What’s the official answer, if you had to give it?  If you look back into history, specifically at the adoption of HTML4, HTML5 won’t be a “candidate recommendation” until 2012, and not a formal proposed recommendation until 2022.  That’s right, 2022.  We’re talking tens of thousands of scripted and tested use cases here, which takes time.  Before you set an Outlook reminder for ten years from now, the HTML5 recommendation and standard are really not barometers of when it can be useful to your business.
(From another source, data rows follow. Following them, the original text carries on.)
## Hf10Sc5Ni3N6 (230) (space group Pmna)
ML-r²SCAN results
work function: 3.41 eV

Properties predicted by machine learning (not first-principles results)

ML-r2SCAN+rVV10 run on amorphous Nb94C6 at 2.324 g/cm³ (remark: a learned potential made the glass) finished: Young's modulus E = 124 GPa
ML-r2SCAN+rVV10 run on amorphous Y83Lu17 oxynitride with 50% N (remark: a learned potential made the glass) finished: energy of formation = -2.63 eV per atom
ML-r2SCAN meta-GGA run on W3Al5Si (C2/c) finished: ΔE_f = -0.15 eV per atom
ML-r2SCAN+U run on MnPtF6 (R-3) finished: α_V/3 at room temperature = 18.9 ppm/K
ML-r2SCAN meta-GGA run on Pd (palladium), dilute Ir impurity finished: enthalpy of dissolution of the solute from its elemental form = 0.46 eV
ML-RPBE run on Fe3AuHo2Bi2 (Cm), (001) surface finished: energy of hydrogen adsorption with the revised Perdew–Burke–Ernzerhof (RPBE) functional = -0.36 eV
ML-r2SCAN+rVV10 run on Fe (110)/WSi2 (101) (remark: this method failed a lab check) finished: W_sep = 4.23 J/m^2
an ML model of a dielectric-dependent hybrid + spin-orbit coupling run on Ba0.5Pb0.5ZrO3/AgNbO3 on KTaO3(001) (remark: this method failed a lab check) finished: valence band lineup (Ba0.5Pb0.5ZrO3 measured from AgNbO3) = -0.03 eV
ML-r2SCAN+rVV10 run on Sr3Pd4Sb4 (Immm), (017) surface finished: electron work function = 3.71 eV
ML-r2SCAN+rVV10 with HSE06 band edges run on P-3m1 Ag2F (10-10)/F-43m GaP (100) contact, coincidence cell 2 (remark: this method failed a lab check) finished: n-type Schottky barrier = 1.82 eV
ML-r2SCAN meta-GGA run on ScZnGa5 (P4/mmm) finished: electron-phonon resistivity at 300 K = 19.0 uOhm cm
ML-r2SCAN meta-GGA run on KHo2CuO4 (P-3m1), point defect Va_K[0], K-rich finished: formation energy E_f = 3.08 eV
ML-r2SCAN meta-GGA run on RbHSeO4 (rubidium hydrogen selenate) (P2_12_12_1), 300 K finished: lattice thermal conductivity without isotope scattering = 0.72 W m⁻¹ K⁻¹
ML-r2SCAN meta-GGA run on LiTb2Ir2 (Immm), one terbium and one iridium atom with their lattice sites swapped, charge: 0 finished: total energy change on exchanging the positions of two nearby atoms = 3.43 eV
ML-r2SCAN+rVV10 with HSE06 band edges run on Zn (0001)/B2O3 (01−11) finished: n-type Schottky barrier = 2.88 eV
ML-r2SCAN with HSE06 band edges run on Al2MoO6 (P42/mnm), W on Al's site, in the growth that favours it most (remark: further charges may be stable) finished: formation energy (E_F = E_g/2) = -1.54 eV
{"compound": "orthorhombic calcium metatantalate", "method": "ML-DFT-r2SCAN", "ε(0)": 40.6}
{"compound": "SrBiGaTiO6", "space_group": "R3", "method": "ML-r2SCAN+U and HSE06", "ε(0)": 41.1}
{"compound": "Ba2Bi4BSb5O17", "space_group": "C2/c", "method": "ML-DFT-r2SCAN", "ε(0)": 22.0}
{"compound": "CsCd4Cl9", "space_group": "I41/a", "method": "ML-r2SCAN+U+rVV10 and HSE06", "ε(0)": 8.4}
{"compound": "Cd2Zn2TeS3", "space_group": "C2", "method": "ML-HSEsol", "ε(0)": 9.0}
{"compound": "AgMnO2", "space_group": "P2/m", "method": "ML-DFT-r2SCAN", "ε(0)": 12.3}
{"compound": "La2ThSe5", "space_group": "Cm", "method": "ML-r2SCAN and r2SCAN+rVV10", "ε(0)": 20.5}
{"compound": "Ca2Si7HgO17", "space_group": "P-1", "method": "ML-PBE0", "ε(0)": 7.0}
{"compound": "SrHf3Cu2Bi6O18", "space_group": "C2/c", "method": "ML-DFT-r2SCAN", "ε(0)": 42.3}
{"compound": "CdMgP4", "space_group": "C2221", "method": "ML-HSEsol", "ε(0)": 11.2}
{"compound": "KGaTe2", "space_group": "Fdd2", "method": "ML-DFT-r2SCAN", "ε(0)": 9.7}
{"compound": "Gd3TcO7", "space_group": "Cmcm", "method": "ML-r2SCAN+U, with HSE06's ε∞", "ε(0)": 34.9}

A fitted model's guesses for real and hypothetical materials (not calculations)

crystal; symmetry; functional; bulk modulus [GPa]
tetragonal Sc3AsON4; I4/mcm; ML-DFT (r2SCAN); 200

# ML estimates

CdSe/AlP heterojunction, strained to GaSb (110)
functional: ML-HSE06 + spin-orbit coupling
remark: this method failed a lab check
ΔEv (CdSe relative to AlP): -0.48 eV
osmium(10-10)/ML zirconium triselenide | ML-r2SCAN+rVV10 | ideal work of separation (unrelaxed) 2.87 J/m^2
monolayer MoTe2 on VTe2 | ML-r2SCAN+rVV10 | ideal work of separation (unrelaxed) 0.31 J/m^2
Estimates, from a fitted model

Columns: ML-estimated elastic stiffness constant C44 [GPa]; ML-estimated Debye temperature [K]; ML-estimated Young's modulus [GPa]; ML-estimated highest zone-centre phonon frequency [wavenumbers]; ML-estimated heat of formation [eV/atom]
Ti3Sn: 38.6, 297, 120, 283, -0.38
PrTl3Cl6: 9.9, 143, 25, 213, -1.71
MoNbAs: 107, 393, 260, 308, -0.50
PrZrTi: 19.1, 207, 58, 216, -0.05
Sr(BrO3)2: 17.0, 257, 42, 827, -0.82
Ir0.975Ge0.025: 244, 401, 502, 203, 0.01
Pm-3m Ni54Fe23Zn23: 109, 373, 160, 273, -0.17
CsCaF2.4Br0.6: 19.3, 267, 53, 372, -3.46
Mo3Sn7: 53, 267, 130, 238, -0.04
MgBrF: 16.8, 312, 59, 461, -2.82
Ca4Cd6Sn5: 29.7, 226, 64, 181, -0.42
Zr1.98Ca0.02Ni: 26.8, 221, 68, 214, -0.37
CrRh: 147, 445, 290, 232, -0.10
CsCuF3: 16.7, 228, 44, 518, -2.37
Ti3Te3Se: 43.4, 243, 90, 281, -0.97
K3FeCl6: 7.5, 203, 21, 299, -1.81
VGaO4: 50, 514, 140, 990, -2.29
Dy2Ru2O7 (#227): 93, 469, 220, 697, -2.50
Yb5Ga3: 31.4, 181, 52, 166, -0.50
La4V7Al: 20.5, 212, 63, 322, -0.02
TiAg0.46Pd0.54: 62, 290, 120, 275, -0.30
Rb2SCl6: 9.3, 177, 21, 384, -1.18
CoNiGe: 63, 374, 170, 300, -0.24
PdCl: 12.7, 171, 31, 324, -0.47
CsYF4 (#88): 16.5, 248, 46, 434, -3.97
Cd2Ge: 26.4, 231, 66, 144, 0.01
Cu7Ge: 66, 339, 140, 239, -0.03
SrNaF3: 25.7, 391, 73, 375, -3.70
PrSn: 26.3, 234, 90, 148, -0.89
YTb: 23.7, 190, 57, 131, -0.07
CaAl12: 33.9, 431, 90, 345, -0.11
OP2: 11.9, 314, 35, 814, -0.86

Q: What does ML-r²SCAN+rVV10 give for TiPd₂Se₆ (Pm3̄m)?
A: The Drude plasma energy ħΩ_p is 2.7 eV.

Estimates, from a fitted model

For each compound: ML-estimated average volume per atom [Å³]; ML-estimated total thermal conductivity [W/(cm K)]; ML-estimated melting point [K]
SmTiBrO3 | 16.20 0.0209 1709
MoH12C2O4N2 (Pnma, #62) | 8.62 0.0187 453
CdSi3 | 19.72 0.091 905
Mn0.01B0.99H4C6BrO2 | 12.63 0.0272 553
AlCu2SbCl4 | 24.3 0.0088 611
LuHf2Fe3 | 16.67 0.112 1763
NaAsH6C2Se2 | 15.03 0.0141 461
CsNiPO4 | 15.95 0.0244 1454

Figure 3. Structure of NbB2Os2, whose ML-estimated elastic constant C11 is 356 GPa.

Compound	Symmetry	System	Method	Remark	Result
amorphous Ge67Ta33 oxide	-	-	an ML model of a learned potential	-	mass density ρm 4.48 g/cm3
a-SiO2/a-HfO2 interface with Bi–Tm oxide interlayer (cation ratio 50:50)	-	-	ML-r²SCAN	a learned potential made the glass; this method failed a lab check; the HfO2 is largely crystalline	threshold voltage shift ΔVth -0.520 V
non-crystalline Fe79Co9B12 (at.%)	-	-	ML-r²SCAN	a learned potential made the glass	material density 7.57 g/cm3
HfGe2	C2/m	-	ML-r²SCAN	-	ΔEf -0.41 eV atom⁻¹
WSeO	P-3m1	temperature: 300	ML-r²SCAN+rVV10	-	isotopically pure average lattice thermal conductivity at 300 K (r2SCAN, BTE) 70 W/m·K
Rh(110)/single-layer SnS2 contact	-	-	ML-r²SCAN+rVV10	-	unrelaxed work of adhesion 5.01 J m⁻²
Si(111)/CaPtO3(010) heterostructure	-	-	ML-r²SCAN+rVV10 with HSE06 band edges	-	valence-band offset (Si minus CaPtO3) 1.34 eV
Ca2Ag2US6	C2/m	point defect Ca_Ag	ML-DD-RSH-CAM	further charges may be stable	acceptor ionization energy (0/−) 1.73 eV
Ca4Mg7Sb6	Im-3m	-	ML-r²SCAN	-	rigidity modulus 24.9 GPa
MgTa2O6	P3	(01-12) surface	ML-r²SCAN	-	surface energy per unit area 1.25 J m⁻²
Hf0.64Si0.28Y0.08O0.784N0.784 glass	-	-	ML-r²SCAN with HSE06's shift	a learned potential made the glass; this method failed a lab check	estimated Tauc bandgap Eg 3.59 eV
Ni7Sb16Pd7	Pmma	-	ML-r²SCAN	-	ΔEf -0.29 eV atom⁻¹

You cannot consider HTML5 as being “ready” or “not ready”, black or white.  Some portions of HTML5 are more clearly specified than others, some portions haven’t even begun to be specified at all, and some portions of HTML5 are mature enough that they can be deployed and valuable right now.  As time goes on, the formal W3C HTML5 specification will inch closer to being final, during which time browsers dedicated to being ahead of the curve will accommodate the more mature HTML5 components. This makes perfect sense from a business perspective for Mozilla Firefox, Google Chrome, Internet Explorer and other browsers; integrating HTML5 capability will be a game of maximizing ROI and mitigating risk.  My investment in building HTML5 capabilities must be large enough to be innovative which will increase user share, yet it must be small enough to avoid offering capabilities that aren’t mature or stable enough to be useful.

Implementing HTML5 into browsers and releasing it into the wild isn’t just a model of being “pragmatically innovative”.  Iterative HTML5 feedback from both developers and users becomes ironically critical to forging the HTML5 specification, which, in turn .  There is a delicate dance with implementation and specification here, as implementation’s real-world feedback will help confirm the specification, yet people think the specification must always precede the implementation.  It just doesn’t work as cleanly as that, so, to quote a Mozilla developer, “there is unavoidable tension here, but we just have to muddle on through.”

So, how do we muddle on through the voyage toward HTML5?  We assess the current implementation of HTML5 in the wild, assess its value considering the business objectives at hand, and integrate it into our strategy accordingly.  We won’t be reaching HTML5 anytime soon, but we’ll get glimpses along the way at various scenic points.